Nearly 85% of the 13.1 million acres the Trump administration is opening to coal leasing is private or state-owned and unlikely to be mined anytime soon, except for land adjacent to existing coal mines, analysts say.
The Bureau of Land Management on Wednesday published a full list and series of maps showing where the acres opening for coal leasing are, and more details appeared in a Federal Register public inspection notice.
About 11,079,400 acres of the 13.1 million opening for coal leasing are known as “split-estate,” in which the surface of the land is private or owned by a local government, but the underground minerals are federally owned. Most of that land is in North Dakota and eastern Montana.
Of the federal land opened to coal leasing, 1,959,000 acres are managed by Interior Department agencies, and 65,000 acres are managed by the US Army Corps of Engineers.
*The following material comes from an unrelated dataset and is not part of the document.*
LAK predicts that tetragonal Zr₂MoGe₂ (space group P4/mbm, tetragonal) has a calculated energy band gap of 0.00 eV.

GGA-PBEsol predicts that a Zn atom occupying a Cu lattice site (site 3 of 3) in orthorhombic Y₂Cu₄SnGe₃ (space group C222, orthorhombic) (1 out of 12) has a unit-cell parameter a of 5.802 Å, a b-axis lattice constant of 5.801 Å, a unit-cell parameter c of 10.35 Å, a mean dopant–neighbour distance over the 5 closest atoms of 2.586 Å and a change in average atomic volume of 0.950 %.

The majority of that land is in Montana and Wyoming, with 200,000 acres in New Mexico, 100,000 in Colorado, and 29,000 in Utah.
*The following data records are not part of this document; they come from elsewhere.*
Calculated properties

## TaNb, (100)-cut slab, about 10 Å thick ({100} on the underlying cubic axes), with Hf for the outermost Nb
DFT-PBEsol results
remark: doubtful
density of states within about 0.2 eV of the Fermi energy: 0.957 states/eV per atom

## NiP2 (nickel diphosphide), (001)-cut slab, about 14 Å thick, with S for the outermost P
DFT-r2SCAN results
WF: 5.11 eV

Some of the land is near Zion, Bryce Canyon, and Capitol Reef national parks in Utah, and Dinosaur National Monument in Colorado.
The plan to open the new land to coal leasing, announced Monday, comes as President Donald Trump moves to bolster the fossil fuels industry to help meet growing electricity needs. It’s not yet known whether Trump will be successful in his effort to revive the industry, which faced strong headwinds from prior administrations seeking to curb greenhouse gas emissions from the sector due to climate change.
Split-estate ownership “seems to make the opportunity less valuable” for coal companies in part because they would have to work with multiple private land owners and deal with different restrictions on development in order to build a mine, said Ian Lange, an economics professor at the Colorado School of Mines.
In Utah, “our coal operators now have more options to develop that coal to respond to increasing demands for low-cost, dispatchable, coal-fired electricity,” said Brian Somers, president of the Utah Mining Association.
The National Mining Association expects “significant interest” in “new leasing opportunities” amid soaring demand for electricity, said Conor Bernstein, the association’s vice president of communications.
“Where companies focus their leasing is going to be specific to the plans of each individual company,” he said.
Market Interest
Most coal company interest in that land will likely be near existing coal mines, but there is little market interest in developing new mines in regions where coal isn’t already being produced, Lange said.
Some companies may lease federal lands far from existing coal mines and then hold onto it, but it’s unlikely to be developed anytime soon, he said.
“They might lease something for the optionality for future production, but not necessarily with future plans,” Lange said.
Environmental groups and attorneys, which are likely to sue to halt coal mining expansion on federal lands, say they don’t expect the coal industry to gain much of a foothold despite Trump’s agenda to reignite domestic coal production.
“It would be extraordinary even in these times to see a coal mining company make the really significant investment needed to build a coal mine from scratch,” said Jenny Harbine, managing attorney at Earthjustice, a nonprofit law firm representing environmental interests.
She called the Trump administration’s plan to open 13 million acres to coal leasing little more than “bluster.”
“Ultimately, it’s a marketplace decision,” said John Leshy, a University of California College of the Law professor who served as Interior’s solicitor in the Clinton administration.
“I think it’s a safe bet that anyone interested in grabbing and trying to develop one of these leases—no matter how much subsidy and how little regulation the Administration promises—will surely calculate that they will have a fight on their hands if developing the lease poses threats to public lands that the American people hold dear,” he said.